Bernanke Explains His Exit Strategy for Neutralizing the Growth in Monetary Base

Fed chairman Ben Bernanke lays out in today's WSJ the methods the Fed plans to use for controlling the monetary base so that it doesn't result in massive money growth. He correctly points out the dangers of the current situation with huge reserves in the system and the necessity to neutralize these reserves before they cause a huge increase in money supply:

The exit strategy is closely tied to the management of the Federal Reserve balance sheet. When the Fed makes loans or acquires securities, the funds enter the banking system and ultimately appear in the reserve accounts held at the Fed by banks and other depository institutions. These reserve balances now total about $800 billion, much more than normal. And given the current economic conditions, banks have generally held their reserves as balances at the Fed.

But as the economy recovers, banks should find more opportunities to lend out their reserves. That would produce faster growth in broad money (for example, M1 or M2) and easier credit conditions, which could ultimately result in inflationary pressures—unless we adopt countervailing policy measures. When the time comes to tighten monetary policy, we must either eliminate these large reserve balances or, if they remain, neutralize any potential undesired effects on the economy.
This should put to rest, although I doubt it will, those who have been screaming about the growth in the monetary base. As I have regularly said, watch the actual money created M2 nsa and not the monetary base.

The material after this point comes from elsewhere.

"Sb": -0.2, "Mo": -0.11, "Ge": -0.32}, "cells": [{"contact_face": "(110)", "contact_strains_percent": [3.6, -2.3], "area_angstrom2": 104.6, "formula": "As20Ga42Ge18Mo72Sb24", "electron_barrier_eV": 0.1, "hole_barrier_eV": 0.31, "interface_energy_J_per_m2": 1.27, "depth_of_the_deepest_atom_whose_bonding_differs_from_the_bulks_angstrom": 4.3, "k_mesh": [4, 2, 1], "largest_force_eV_per_angstrom": 0.068, "relaxation_settled": true, "thickest_mixed_layer_angstrom": 0.0, "contact_atoms": 90, "contact_atoms_over_3.6_angstrom_from_the_semiconductors": 54, "structure_from_the_learned_potential": {"lattice_angstrom": [[8.351, 0.0, 0.0], [0.0, 12.527, 0.0], [3.651, -2.625, 34.053]], "species": ["Ge", "Ge", "Ge", "Ge", "Ge", "Ge", "Mo", "Mo", "Mo", "Mo", "Mo", "Mo", "Mo", "Mo", "Mo", "Mo", "Mo", "Mo", "Mo", "Mo", "Mo", "Mo", "Mo", "Mo", "Sb", "Sb", "Sb", "Sb", "Sb", "Sb", "Ga", "Ga", "Ga", "Ga", "Ga", "Ga", "As", "As", "As", "As", "As", "As", "Ga", "Ga", "Ga", "Ga", "Ga", "Ga", "Sb", "Sb", "Sb", "Sb", "Sb", "Sb", "Ga", "Ga", "Ga", "Ga", "Ga", "Ga", "As", "As", "As", "As", "As", "As", "Ga", "Ga", "Ga", "Ga", "Ga", "Ga", "Sb", "Sb", "Sb", "Sb", "Sb", "Sb", "Ga", "Ga", "Ga", "Ga", "Ga", "Ga", "As", "As", "As", "As", "As", "As", "Ga", "Ga", "Ga", "Ga", "Ga", "Ga", "Sb", "Sb", "Sb", "Sb", "Sb", "Sb", "Ga", "As", "Ga", "Ga", "Ga", "Ga", "Ga", "As", "Mo", "Mo", "Mo", "Mo", "Mo", "Mo", "Mo", "Mo", "Mo", "Mo", "Mo", "Mo", "Mo", "Mo", "Mo", "Mo", "Mo", "Mo", "Ge", "Ge", "Ge", "Ge", "Ge", "Ge", "Mo", "Mo", "Mo", "Mo", "Mo", "Mo", "Mo", "Mo", "Mo", "Mo", "Mo", "Mo", "Mo", "Mo", "Mo", "Mo", "Mo", "Mo", "Ge", "Ge", "Ge", "Ge", "Ge", "Ge", "Mo", "Mo", "Mo", "Mo", "Mo", "Mo", "Mo", "Mo", "Mo", "Mo", "Mo", "Mo", "Mo", "Mo", "Mo", "Mo", "Mo", "Mo"], "cartesian_positions_angstrom": [[1.424, 4.181, -14.089], [2.769, 8.349, -14.095], [4.219, 0.013, -14.063], [8.322, 12.512, -14.06], [6.987, 8.358, -14.05], [5.557, 4.17, -14.047], [3.45, 5.712, -13.149], [0.74, 6.818, -13.151], [6.23, 1.543, -13.125], [6.305, 10.981, -13.128], [3.53, 2.63, -13.139], [0.656, 9.897, -13.14], [0.697, 2.091, -12.469], [3.488, 10.43, -12.472], [2.095, 12.527, -12.441], [7.673, 4.177, -12.421], [4.867, 8.349, -12.424], [6.269, 6.262, -12.392], [2.18, 7.889, -11.514], [2.007, 4.642, -11.51], [7.809, 12.161, -11.385], [4.716, 0.367, -11.386], [7.603, 8.796, -11.372], [4.932, 3.735, -11.374], [1.502, 10.481, -10.468], [2.68, 2.055, -10.466], [8.299, 6.2, -10.4], [4.241, 6.335, -10.395], [7.056, 2.167, -10.396], [5.48, 10.364, -10.399], [8.275, 8.541, -8.798], [4.255, 3.997, -8.798], [4.298, 0.074, -8.775], [8.227, 12.463, -8.775], [8.276, 4.049, -8.638], [4.258, 8.487, -8.635], [6.263, 0.004, -7.209], [6.226, 4.195, -7.225], [6.305, 8.341, -7.223], [2.088, 12.532, -7.409], [2.127, 4.142, -7.382], [2.052, 8.393, -7.382], [6.261, 10.441, -5.873], [6.266, 2.095, -5.874], [6.263, 6.268, -5.869], [2.082, 10.477, -5.952], [2.093, 2.059, -5.952], [2.088, 6.267, -5.978], [0.0, 10.439, -4.326], [8.351, 2.088, -4.326], [0.0, 6.264, -4.326], [4.176, 10.439, -4.326], [4.176, 2.088, -4.326], [4.176, 6.264, -4.326], [0.0, 0.0, -2.748], [8.351, 4.176, -2.748], [8.351, 8.351, -2.748], [4.176, 12.527, -2.748], [4.176, 4.176, -2.748], [4.176, 8.351, -2.748], [6.264, 0.0, -1.374], [6.264, 4.176, -1.374], [6.264, 8.351, -1.374], [2.088, 12.527, -1.374], [2.088, 4.176, -1.374], [2.088, 8.351, -1.374], [6.264, 10.439, 0.0], [6.264, 2.088, 0.0], [6.264, 6.264, 0.0], [2.088, 10.439, 0.0], [2.088, 2.088, 0.0], [2.088, 6.264, 0.0], [0.0, 10.439, 1.579], [8.351, 2.088, 1.579], [0.0, 6.264, 1.579], [4.176, 10.439, 1.579], [4.176, 2.088, 1.579], [4.176, 6.264, 1.579], [0.0, 0.0, 3.158], [8.351, 4.176, 3.158], [8.351, 8.351, 3.158], [4.176, 12.527, 3.158], [4.176, 4.176, 3.158], [4.176, 8.351, 3.158], [6.264, 0.0, 4.531], [6.264, 4.176, 4.531], [6.264, 8.351, 4.531], [2.088, 12.527, 4.531], [2.088, 4.176, 4.531], [2.088, 8.351, 4.531], [6.228, 10.426, 5.912], [6.147, 2.093, 5.939], [6.345, 6.298, 5.905], [2.034, 10.399, 5.936], [2.125, 2.082, 5.902], [2.076, 6.28, 5.923], [4.224, 7.021, 7.286], [-0.012, 2.25, 7.427], [8.273, 10.112, 7.544], [4.116, 10.008, 7.525], [4.1, 1.735, 7.625], [0.101, 6.213, 7.768], [0.162, -0.035, 8.646], [5.454, 4.862, 9.006], [3.386, 3.557, 9.57], [0.962, 7.977, 9.66], [7.845, 3.642, 9.66], [5.112, 7.85, 9.67], [2.389, 11.969, 9.685], [6.29, 11.944, 9.785], [7.124, 6.195, 10.363], [4.459, 1.128, 10.356], [1.644, 5.395, 10.387], [1.357, 1.856, 10.406], [4.194, 10.262, 10.337], [7.28, 9.567, 10.423], [5.717, 3.584, 11.345], [4.324, 5.713, 11.328], [1.582, 9.92, 11.398], [2.982, 7.81, 11.388], [7.12, 1.537, 11.396], [0.173, 11.973, 11.432], [2.901, 3.069, 12.094], [0.243, 4.201, 12.089], [0.151, 7.3, 12.141], [5.818, 8.372, 12.131], [2.996, 0.03, 12.151], [5.676, 11.426, 12.198], [6.45, 5.714, 12.988], [2.255, 5.724, 13.032], [5.017, 1.546, 13.05], [0.892, 1.561, 13.055], [7.818, 9.902, 13.069], [3.684, 9.903, 13.05], [1.572, 8.342, 13.894], [4.341, 4.161, 13.866], [7.128, -0.017, 13.904], [1.573, 11.466, 13.915], [4.365, 7.288, 13.895], [7.139, 3.11, 13.878], [7.135, 7.814, 14.762], [1.566, 3.644, 14.749], [4.347, 11.989, 14.79], [0.173, 5.732, 14.746], [2.959, 1.556, 14.776], [5.742, 9.9, 14.792], [2.958, 9.369, 15.648], [5.737, 5.196, 15.619], [0.17, 1.024, 15.644], [0.186, 10.432, 15.654], [2.968, 6.258, 15.629], [5.754, 2.087, 15.635], [5.048, 7.808, 16.511], [7.831, 3.645, 16.501], [2.263, 11.995, 16.524], [0.875, 7.812, 16.51], [3.662, 3.645, 16.502], [6.445, 11.996, 16.52], [7.144, 6.255, 17.373], [1.575, 2.086, 17.386], [4.357, 10.432, 17.392], [7.129, 9.365, 17.39], [1.56, 5.194, 17.381], [4.343, 1.021, 17.386], [4.345, 5.727, 18.249], [7.142, 1.554, 18.256], [1.568, 9.902, 18.262], [5.745, 3.642, 18.262], [0.178, 11.992, 18.267], [2.957, 7.816, 18.261], [0.19, 7.29, 19.128], [2.958, 3.107, 19.117], [5.754, 11.459, 19.12], [5.733, 8.339, 19.118], [0.181, 4.17, 19.115], [2.948, -0.017, 19.135]]}, "structure_relaxed_in_r2scan": {"lattice_angstrom": [[8.351, 0.0, 0.0], [0.0, 12.527, 0.0], [3.636, -2.637, 34.091]], "species": ["Ge", "Ge", "Ge", "Ge", "Ge", "Ge", "Mo", "Mo", "Mo", "Mo", "Mo", "Mo", "Mo", "Mo", "Mo", "Mo", "Mo", "Mo", "Mo", "Mo", "Mo", "Mo", "Mo", "Mo", "Sb", "Sb", "Sb", "Sb", "Sb", "Sb", "Ga", "Ga", "Ga", "Ga", "Ga", "Ga", "As", "As", "As", "As", "As", "As", "Ga", "Ga", "Ga", "Ga", "Ga", "Ga", "Sb", "Sb", "Sb", "Sb", "Sb", "Sb", "Ga", "Ga", "Ga", "Ga", "Ga", "Ga", "As", "As", "As", "As", "As", "As", "Ga", "Ga", "Ga", "Ga", "Ga", "Ga", "Sb", "Sb", "Sb", "Sb", "Sb", "Sb", "Ga", "Ga", "Ga", "Ga", "Ga", "Ga", "As", "As", "As", "As", "As", "As", "Ga", "Ga", "Ga", "Ga", "Ga", "Ga", "Sb", "Sb", "Sb", "Sb", "Sb", "Sb", "Ga", "As", "Ga", "Ga", "Ga", "Ga", "Ga", "As", "Mo", "Mo", "Mo", "Mo", "Mo", "Mo", "Mo", "Mo", "Mo", "Mo", "Mo", "Mo", "Mo", "Mo", "Mo", "Mo", "Mo", "Mo", "Ge", "Ge", "Ge", "Ge", "Ge", "Ge", "Mo", "Mo", "Mo", "Mo", "Mo", "Mo", "Mo", "Mo", "Mo", "Mo", "Mo", "Mo", "Mo", "Mo", "Mo", "Mo", "Mo", "Mo", "Ge", "Ge", "Ge", "Ge", "Ge", "Ge", "Mo", "Mo", "Mo", "Mo", "Mo", "Mo", "Mo", "Mo", "Mo", "Mo", "Mo", "Mo", "Mo", "Mo", "Mo", "Mo", "Mo", "Mo"], "cartesian_positions_angstrom": [[1.427, 4.18, -14.126], [2.765, 8.353, -14.129], [4.219, 0.02, -14.099], [8.324, 12.507, -14.1], [6.993, 8.382, -14.102], [5.55, 4.151, -14.096], [3.476, 5.718, -13.218], [0.716, 6.817, -13.221], [6.233, 1.533, -13.154], [6.307, 10.998, -13.16], [3.533, 2.634, -13.159], [0.652, 9.89, -13.16], [0.692, 2.097, -12.509], [3.497, 10.432, -12.513], [2.095, 12.529, -12.461], [7.656, 4.18, -12.484], [4.887, 8.352, -12.491], [6.274, 6.266, -12.456], [2.152, 7.852, -11.592], [2.039, 4.676, -11.594], [7.821, 12.17, -11.435], [4.71, 0.355, -11.432], [7.586, 8.745, -11.407], [4.948, 3.78, -11.407], [1.496, 10.434, -10.493], [2.689, 2.094, -10.485], [8.314, 6.149, -10.418], [4.238, 6.383, -10.42], [7.081, 2.214, -10.427], [5.46, 10.318, -10.43], [8.196, 8.51, -8.806], [4.33, 4.021, -8.809], [4.286, 0.074, -8.802], [8.235, 12.453, -8.803], [8.335, 4.027, -8.587], [4.191, 8.519, -8.592], [6.262, 0.0, -7.23], [6.261, 4.192, -7.195], [6.263, 8.334, -7.196], [2.086, 12.527, -7.418], [2.187, 4.159, -7.352], [1.989, 8.37, -7.352], [6.26, 10.444, -5.871], [6.266, 2.084, -5.87], [6.263, 6.264, -5.856], [2.076, 10.468, -5.952], [2.1, 2.061, -5.952], [2.088, 6.264, -5.952], [0.0, 10.439, -4.326], [8.351, 2.088, -4.326], [0.0, 6.264, -4.326], [4.176, 10.439, -4.326], [4.176, 2.088, -4.326], [4.176, 6.264, -4.326], [0.0, 0.0, -2.748], [8.351, 4.176, -2.748], [8.351, 8.351, -2.748], [4.176, 12.527, -2.748], [4.176, 4.176, -2.748], [4.176, 8.351, -2.748], [6.264, 0.0, -1.374], [6.264, 4.176, -1.374], [6.264, 8.351, -1.374], [2.088, 12.527, -1.374], [2.088, 4.176, -1.374], [2.088, 8.351, -1.374], [6.264, 10.439, 0.0], [6.264, 2.088, 0.0], [6.264, 6.264, 0.0], [2.088, 10.439, 0.0], [2.088, 2.088, 0.0], [2.088, 6.264, 0.0], [0.0, 10.439, 1.579], [8.351, 2.088, 1.579], [0.0, 6.264, 1.579], [4.176, 10.439, 1.579], [4.176, 2.088, 1.579], [4.176, 6.264, 1.579], [0.0, 0.0, 3.158], [8.351, 4.176, 3.158], [8.351, 8.351, 3.158], [4.176, 12.527, 3.158], [4.176, 4.176, 3.158], [4.176, 8.351, 3.158], [6.264, 0.0, 4.531], [6.264, 4.176, 4.531], [6.264, 8.351, 4.531], [2.088, 12.527, 4.531], [2.088, 4.176, 4.531], [2.088, 8.351, 4.531], [6.218, 10.43, 5.921], [6.15, 2.089, 5.957], [6.379, 6.295, 5.936], [2.021, 10.394, 5.94], [2.134, 2.09, 5.919], [2.129, 6.285, 5.926], [4.261, 7.078, 7.279], [0.004, 2.265, 7.44], [8.255, 10.081, 7.542], [4.102, 10.014, 7.498], [4.108, 1.785, 7.645], [0.187, 6.122, 7.785], [0.16, -0.057, 8.595], [5.509, 4.85, 9.044], [3.381, 3.599, 9.538], [0.907, 7.968, 9.624], [7.78, 3.628, 9.661], [5.078, 7.858, 9.641], [2.362, 11.974, 9.681], [6.312, 11.963, 9.766], [7.111, 6.235, 10.423], [4.441, 1.106, 10.358], [1.582, 5.365, 10.388], [1.328, 1.872, 10.42], [4.16, 10.256, 10.369], [7.238, 9.534, 10.416], [5.675, 3.555, 11.366], [4.291, 5.698, 11.334], [1.582, 9.917, 11.396], [2.936, 7.78, 11.375], [7.106, 1.548, 11.41], [0.152, 11.952, 11.406], [2.878, 3.041, 12.077], [0.216, 4.212, 12.103], [0.153, 7.296, 12.165], [5.798, 8.34, 12.116], [2.981, 0.035, 12.149], [5.653, 11.402, 12.161], [6.427, 5.701, 12.995], [2.245, 5.705, 13.044], [5.008, 1.515, 13.06], [0.877, 1.551, 13.054], [7.801, 9.885, 13.056], [3.681, 9.892, 13.048], [1.562, 8.335, 13.899], [4.32, 4.134, 13.878], [7.114, -0.034, 13.908], [1.564, 11.448, 13.918], [4.357, 7.273, 13.891], [7.128, 3.103, 13.89], [7.125, 7.798, 14.77], [1.548, 3.634, 14.767], [4.329, 11.97, 14.801], [0.157, 5.719, 14.753], [2.947, 1.548, 14.771], [5.735, 9.88, 14.791], [2.951, 9.364, 15.653], [5.722, 5.191, 15.609], [0.162, 1.0, 15.633], [0.172, 10.413, 15.657], [2.955, 6.256, 15.627], [5.736, 2.073, 15.635], [5.038, 7.796, 16.507], [7.813, 3.634, 16.493], [2.25, 11.986, 16.518], [0.859, 7.797, 16.503], [3.65, 3.631, 16.494], [6.427, 11.982, 16.508], [7.124, 6.25, 17.38], [1.556, 2.076, 17.386], [4.342, 10.423, 17.399], [7.118, 9.359, 17.402], [1.556, 5.186, 17.383], [4.337, 1.005, 17.392], [4.337, 5.71, 18.238], [7.131, 1.542, 18.244], [1.557, 9.888, 18.258], [5.734, 3.629, 18.249], [0.162, 11.979, 18.246], [2.949, 7.803, 18.244], [0.186, 7.282, 19.111], [2.948, 3.102, 19.096], [5.754, 11.453, 19.126], [5.709, 8.326, 19.12], [0.165, 4.157, 19.094], [2.926, -0.027, 19.123]]}}], "notes_on_the_results": {"notes": ["at electron barriers under 0.19 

once", "at once"], "rev-vdW-DF2": ["at once", "at once", "at once", "at once"], "optB88-vdW": [12.5, "at once", "at once", "at once"], "HSE06-D3(BJ)": [12.9, "at once", "at once", "at once"], "ωB97M-V": [12.6, "at once", "at once", "at once"]}}, "log10_chance_that_a_colliding_molecule_reacts_before_it_leaves": {"r²SCAN+rVV10": [-5.0, -5.6, -5.9, -6.2], "rev-vdW-DF2": [-5.7, -6.1, -6.4, -6.5], "optB88-vdW": [-3.6, -4.4, -5.0, -5.3], "HSE06-D3(BJ)": [-5.0, -5.6, -5.9, -6.2], "ωB97M-V": [-5.5, -6.0, -6.3, -6.5], "spread": [2.1, 1.7, 1.4, 1.2]}, "log10_rate_per_site_per_second_if_it_were_the_only_reaction": {"r²SCAN+rVV10": [-1.1, -1.3, -1.7, -2.0], "rev-vdW-DF2": [-1.3, -1.8, -2.1, -2.3], "optB88-vdW": [-0.6, -0.1, -0.7, -1.1], "HSE06-D3(BJ)": [-2.0, -1.3, -1.7, -1.9], "ωB97M-V": [-1.4, -1.7, -2.0, -2.3], "spread": [1.4, 1.7, 1.4, 1.2]}}, {"equation": "N–H* + Si(nBu)(OH)₃ → N–Si(nBu)(OH)₂* + H₂O", "vibrations": "calculated and estimated", "over_its_transition_state_from_the_bound_molecule": {"log10_prefactor_per_second_at_250_C": 12.3, "log10_rate_constant_per_second": {"r²SCAN+rVV10": [-6.2, -2.7, -0.3, 1.5], "rev-vdW-DF2": [-5.5, -2.1, 0.2, 1.9], "optB88-vdW": [-6.3, -2.7, -0.3, 1.4], "HSE06-D3(BJ)": [-7.0, -3.3, -0.8, 1.0], "ωB97M-V": [-6.9, -3.3, -0.8, 1.0], "spread": [1.5, 1.2, 1.0, 0.9]}}, "log10_rate_per_site_per_second_if_it_were_the_only_reaction": {"r²SCAN+rVV10": [-6.4, -5.6, -5.3, -5.1], "rev-vdW-DF2": [-6.8, -6.2, -5.8, -5.6], "optB88-vdW": [-6.3, -4.7, -4.5, -4.4], "HSE06-D3(BJ)": [-7.0, -5.3, -5.1, -4.9], "ωB97M-V": [-7.3, -6.4, -6.0, -5.7], "spread": [1.0, 1.7, 1.5, 1.3]}}]}, "run_times": ["placing of the adsorbate's starts, by geometry alone: 4 s on 4 vCPUs (Intel Xeon).", "relaxations with a learned potential, and not DFT, 2 runs (125 atoms): 1 to 67 s each on one shared H100.", "anneals by molecular dynamics, and relaxations with a learned potential, and not DFT, 4 runs (121 to 125 atoms): 37 to 77 s each on one shared H100.", "search for poses with the learned potential PET-MAD-S 1.6.0 and D3 (125 atoms): 1,928 s on 16 vCPUs (Intel Xeon).", "r²SCAN+rVV10 relaxation, with the learned potential PET-MAD choosing the steps, 18 runs (105 to 125 atoms): 34 to 307 s each on 16 vCPUs (AMD EPYC, Intel Xeon).", "r²SCAN+rVV10 single point, with a search for lower electronic states, 26 runs (105 to 125 atoms): 37 to 167 s each on 16 vCPUs (AMD EPYC, Intel Xeon).", "r²SCAN+rVV10 relaxation of a molecule in the DFT code, with the learned potential PET-MAD choosing the steps, 3 runs (3 to 20 atoms): 21 to 67 s each on 8 vCPUs (AMD EPYC, Intel Xeon).", "r²SCAN+rVV10 single point of a molecule in the DFT code, with a search for lower electronic states, 3 runs (3 to 20 atoms): 30 to 62 s each on 8 vCPUs (AMD EPYC, Intel Xeon).", "search for the step's paths with the learned potential PET-MAD and D3(BJ), 3 runs (125 atoms): 3,984 to 5,749 s each on 32 vCPUs (Intel Xeon).", "first guesses at the step's saddles with the learned potential PET-MAD and D3(BJ), 3 runs (125 atoms): 395 to 453 s each on 16 vCPUs (Intel Xeon).", "searches for saddles and their ends with a learned potential, and not DFT, 9 runs (125 atoms): 21 to 394 s each on one shared H100.", "turning groups about their bonds, with no energies, 3 runs: 2 to 3 s each on 4 vCPUs (AMD EPYC).", "checks of the proposed structures with the learned potential PET-MAD and D3(BJ), 3 runs (125 atoms): 212 to 2,271 s each on 8 vCPUs (AMD EPYC).", "r²SCAN+rVV10 search for saddles and their ends in the DFT code, with the learned potential PET-MAD choosing the steps, 3 runs (125 atoms): 517 to 1,031 s each on 32 vCPUs (AMD EPYC).", "rev-vdW-DF2 single point, with a search for lower electronic states, 3 runs (105 to 125 atoms): 30 to 49 s each on 16 vCPUs (AMD EPYC).", "optB88-vdW single point, with a search for lower electronic states, 3 runs (105 to 125 atoms): 34 to 150 s each on 16 vCPUs (AMD EPYC, Intel Xeon).", "HSE06-D3(BJ) single point, with a search for lower electronic states, 2 runs (125 atoms): 135 to 170 s each on 16 vCPUs (AMD EPYC).", "ωB97M-V single point, with a search for lower electronic states, 2 runs (125 atoms): 560 to 1,234 s each on 16 vCPUs (AMD EPYC, Intel Xeon).", "rev-vdW-DF2 single point of a molecule in the DFT code, with a search for lower electronic states, 3 runs (3 to 20 atoms): 23 to 28 s each on 8 vCPUs (AMD EPYC, Intel Xeon).", "optB88-vdW single point of a molecule in the DFT code, with a search for lower electronic states, 3 runs (3 to 20 atoms): 24 to 107 s each on 8 vCPUs (Intel Xeon).", "HSE06-D3(BJ) single point of a molecule in the DFT code, with a search for lower electronic states (20 atoms): 11 s on one H100.", "ωB97M-V single point of a molecule in the DFT code, with a search for lower electronic states (20 atoms): 16 s on one H100.", "HSE06-D3(BJ) single point, with a search for lower electronic states (105 atoms): 18 s on one H200.", "ωB97M-V single point, with a search for lower electronic states (105 atoms): 25 s on one H200.", "rev-vdW-DF2 single points on 3 structures in the DFT code, with a search for lower electronic states (125 atoms): 123 s on 16 vCPUs (AMD EPYC).", "optB88-vdW single points on 3 structures in the DFT code, with a search for lower electronic states (125 atoms): 290 s on 16 vCPUs (Intel Xeon).", "HSE06-D3(BJ) single points on 3 structures in the DFT code, with a search for lower electronic states (125 atoms): 39 s on one H100.", "ωB97M-V single points on 3 structures in the DFT code, with a search for lower electronic states (125 atoms): 3,946 s on 16 vCPUs (Intel Xeon).", "r²SCAN+rVV10 search for saddles and their ends in the DFT code, with the learned potential PET-MAD choosing the steps (125 atoms): 202 s on 16 vCPUs (AMD EPYC).", "HSE06-D3(BJ) single point of a molecule in the DFT code, with a search for lower electronic states, 2 runs (3 to 4 atoms): 21 to 30 s each on 8 vCPUs (Intel Xeon).", "ωB97M-V single point of a molecule in the DFT code, with a search for lower electronic states, 2 runs (3 to 4 atoms): 56 to 71 s each on 8 vCPUs (Intel Xeon).", "rev-vdW-DF2 single points on 4 structures in the DFT code, with a search for lower electronic states (125 atoms): 220 s on 16 vCPUs (AMD EPYC).", "optB88-vdW single points on 4 structures in the DFT code, with a search for lower electronic states (125 atoms): 144 s on 16 vCPUs (AMD EPYC).", "HSE06-D3(BJ) single points on 4 structures in the DFT code, with a search for lower electronic states (125 atoms): 1,812 s on 16 vCPUs (AMD EPYC).", "ωB97M-V single points on 4 structures in the DFT code, with a search for lower electronic states (125 atoms): 4,563 s on 16 vCPUs (Intel Xeon).", "rev-vdW-DF2 single points on 5 structures in the DFT code, with a search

The money that gets into the system is the M2 nsa, not the monetary base. As Berrnanke notes:
... given the current economic conditions, banks have generally held their reserves as balances at the Fed.
That said, M2 nsa under Bernanke has been as about as stable as Britney Spears. There have been periods of 15% annualized M2 nsa growth, and periods of slow growth. Currently, Bernanke appears to be taking us for another dip in the stock market and economy as their is no growth in the economy. In fact, over the last three months, M2 nsa has actually declined.

Brace yourself. Any current positive news or upside activities in the economy or stock market are the result of Bernanke's previous 15% annualized money growth. Once this is finished working is way through the system, at present, there is no money behind it.